Text for analysis ::

%%

Error Handling

OrchStep provides try/catch/finally, retry with backoff, conditional retry, on-error modes, and timeout management.

Retry

Automatically re-execute a failed step with configurable backoff.

Configuration

Field	Type	Default	Description
`max_attempts`	int	(required)	Maximum number of execution attempts
`interval`	string	`1s`	Base delay between attempts
`backoff_rate`	float	`2.0`	Multiplier applied to delay each attempt
`max_delay`	string	—	Cap on computed delay
`jitter`	float	`0.0`	Random variation (0.0-1.0). `0.5` means +/-50%
`when`	string	—	JavaScript condition. Only retry when true.

Backoff Calculation

delay = interval * (backoff_rate ^ (attempt - 1))
capped at max_delay if set

Example: interval=1s, backoff_rate=2.0, max_delay=30s
  Attempt 1->2: 1s
  Attempt 2->3: 2s
  Attempt 3->4: 4s
  Attempt 4->5: 8s
  Attempt 5->6: 16s
  Attempt 6->7: 30s (capped)

Basic Retry

steps:
  - name: api_call
    func: http
    args:
      url: "https://api.example.com/data"
      method: GET
    retry:
      max_attempts: 3
      interval: 2s
      backoff_rate: 2.0

Conditional Retry

Only retry when the error is transient:

steps:
  - name: fetch_data
    func: http
    args:
      url: "https://api.example.com/data"
      method: GET
    retry:
      max_attempts: 5
      interval: 1s
      backoff_rate: 2.0
      max_delay: 30s
      when: "result.status_code >= 500 || result.status_code == 429"

Retry with Jitter

Prevent thundering herd by adding randomness to retry delays:

steps:
  - name: distributed_call
    func: http
    args:
      url: "https://api.example.com/data"
      method: GET
    retry:
      max_attempts: 5
      interval: 1s
      backoff_rate: 2.0
      jitter: 0.5  # Delay varies +/-50% (e.g., 500ms to 1500ms for 1s base)

When Condition Context

Available variables in when expressions:

// Function result
result.output       // Command output (shell)
result.exit_code    // Exit code (shell)
result.status_code  // HTTP status code (http)
result.body         // Response body (http)
result.error        // Error message

// Retry state
retry.attempt       // Current attempt number (1, 2, 3...)
retry.max_attempts  // Maximum configured

// Workflow context
vars.*              // Workflow variables
steps.*             // Previous step outputs

Catch

Execute recovery steps when a step (and all its retries) fails.

steps:
  - name: deploy
    func: shell
    do: kubectl apply -f deployment.yml
    retry:
      max_attempts: 3
      interval: 5s
    catch:
      - name: rollback
        func: shell
        do: kubectl rollback deployment/app

      - name: notify
        func: http
        args:
          url: "https://hooks.slack.com/services/..."
          method: POST
          body:
            text: "Deployment failed, rolled back"

Error Context in Catch

Access error details from the failed step:

catch:
  - name: handle_error
    func: shell
    do: |
      echo "Failed step: {{ vars.error.step_name }}"
      echo "Exit code: {{ vars.error.exit_code }}"
      echo "Output: {{ vars.error.output }}"

%%

Activity ::
Using the OrchStep error handling page, what are the answers to these questions?
(a) What is the default value of `backoff_rate` in the retry configuration?
(b) Which variable available in when expressions holds the current attempt number?
(c) What text does the `notify` step under "Catch" send in its body?

Provided material ::

%%

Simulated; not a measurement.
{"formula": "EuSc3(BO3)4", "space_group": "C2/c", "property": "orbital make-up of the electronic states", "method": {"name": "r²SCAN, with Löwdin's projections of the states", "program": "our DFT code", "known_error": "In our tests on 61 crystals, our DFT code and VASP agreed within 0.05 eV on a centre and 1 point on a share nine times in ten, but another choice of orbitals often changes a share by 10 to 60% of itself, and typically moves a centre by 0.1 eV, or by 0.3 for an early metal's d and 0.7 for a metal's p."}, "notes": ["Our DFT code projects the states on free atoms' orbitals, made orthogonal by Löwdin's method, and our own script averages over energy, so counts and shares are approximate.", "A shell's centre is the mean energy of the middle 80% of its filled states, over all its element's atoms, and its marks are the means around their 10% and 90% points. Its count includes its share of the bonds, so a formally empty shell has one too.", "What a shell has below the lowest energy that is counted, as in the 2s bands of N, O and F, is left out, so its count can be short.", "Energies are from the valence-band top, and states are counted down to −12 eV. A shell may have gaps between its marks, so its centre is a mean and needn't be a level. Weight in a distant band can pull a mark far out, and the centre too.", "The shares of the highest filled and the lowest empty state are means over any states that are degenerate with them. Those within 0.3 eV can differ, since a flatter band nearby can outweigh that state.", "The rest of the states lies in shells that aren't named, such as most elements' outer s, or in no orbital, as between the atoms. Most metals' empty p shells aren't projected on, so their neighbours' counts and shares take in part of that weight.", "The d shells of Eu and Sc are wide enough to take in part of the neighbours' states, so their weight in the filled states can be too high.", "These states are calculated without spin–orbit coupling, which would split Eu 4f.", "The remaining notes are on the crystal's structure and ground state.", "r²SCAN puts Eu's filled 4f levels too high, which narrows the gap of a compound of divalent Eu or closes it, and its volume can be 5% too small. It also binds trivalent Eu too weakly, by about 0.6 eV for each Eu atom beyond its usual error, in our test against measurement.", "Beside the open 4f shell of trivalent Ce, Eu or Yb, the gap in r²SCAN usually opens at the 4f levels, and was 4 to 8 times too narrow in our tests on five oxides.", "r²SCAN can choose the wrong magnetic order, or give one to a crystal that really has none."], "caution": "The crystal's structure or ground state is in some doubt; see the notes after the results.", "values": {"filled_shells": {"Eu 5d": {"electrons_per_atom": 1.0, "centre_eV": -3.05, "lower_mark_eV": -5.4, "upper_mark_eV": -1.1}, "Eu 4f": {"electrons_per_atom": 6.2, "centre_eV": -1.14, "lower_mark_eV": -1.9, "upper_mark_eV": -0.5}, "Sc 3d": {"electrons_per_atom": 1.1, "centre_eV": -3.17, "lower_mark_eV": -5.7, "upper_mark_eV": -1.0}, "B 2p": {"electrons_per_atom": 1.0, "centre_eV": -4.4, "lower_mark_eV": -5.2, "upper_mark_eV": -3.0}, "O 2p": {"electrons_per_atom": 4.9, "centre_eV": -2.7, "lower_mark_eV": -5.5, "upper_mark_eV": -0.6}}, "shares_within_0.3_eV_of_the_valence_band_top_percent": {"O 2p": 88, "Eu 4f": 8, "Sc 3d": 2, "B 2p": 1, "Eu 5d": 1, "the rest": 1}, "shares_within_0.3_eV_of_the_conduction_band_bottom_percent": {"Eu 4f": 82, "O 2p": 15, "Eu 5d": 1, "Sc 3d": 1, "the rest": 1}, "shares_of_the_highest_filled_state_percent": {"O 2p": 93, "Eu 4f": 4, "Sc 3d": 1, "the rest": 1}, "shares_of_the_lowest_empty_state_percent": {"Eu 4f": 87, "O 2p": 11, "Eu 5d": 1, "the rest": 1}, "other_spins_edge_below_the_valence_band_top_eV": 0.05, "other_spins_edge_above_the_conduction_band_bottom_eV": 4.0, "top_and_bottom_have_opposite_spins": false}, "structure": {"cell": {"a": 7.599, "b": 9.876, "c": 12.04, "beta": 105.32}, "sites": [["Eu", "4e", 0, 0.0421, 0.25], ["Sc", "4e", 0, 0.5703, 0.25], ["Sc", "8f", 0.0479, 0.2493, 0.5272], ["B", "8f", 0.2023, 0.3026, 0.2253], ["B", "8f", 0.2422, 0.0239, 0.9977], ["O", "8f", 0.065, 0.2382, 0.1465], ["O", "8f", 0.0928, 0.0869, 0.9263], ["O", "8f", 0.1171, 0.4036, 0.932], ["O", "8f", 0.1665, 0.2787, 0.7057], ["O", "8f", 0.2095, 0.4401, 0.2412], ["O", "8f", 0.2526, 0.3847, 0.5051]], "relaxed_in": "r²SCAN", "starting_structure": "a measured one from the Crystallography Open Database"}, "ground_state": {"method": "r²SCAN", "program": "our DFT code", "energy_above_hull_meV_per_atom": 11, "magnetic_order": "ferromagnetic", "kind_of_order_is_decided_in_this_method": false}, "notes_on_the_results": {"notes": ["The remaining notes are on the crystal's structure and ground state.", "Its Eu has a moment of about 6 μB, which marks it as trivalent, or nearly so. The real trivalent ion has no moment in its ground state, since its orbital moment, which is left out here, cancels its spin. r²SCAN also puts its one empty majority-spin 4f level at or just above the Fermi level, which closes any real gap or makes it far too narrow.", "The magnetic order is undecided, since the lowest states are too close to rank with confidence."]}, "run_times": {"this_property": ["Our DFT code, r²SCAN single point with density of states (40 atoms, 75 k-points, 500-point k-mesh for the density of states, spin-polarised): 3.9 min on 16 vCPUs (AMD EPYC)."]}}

%%

Task solution ::
(a) `2.0`
(b) `retry.attempt`
(c) "Deployment failed, rolled back"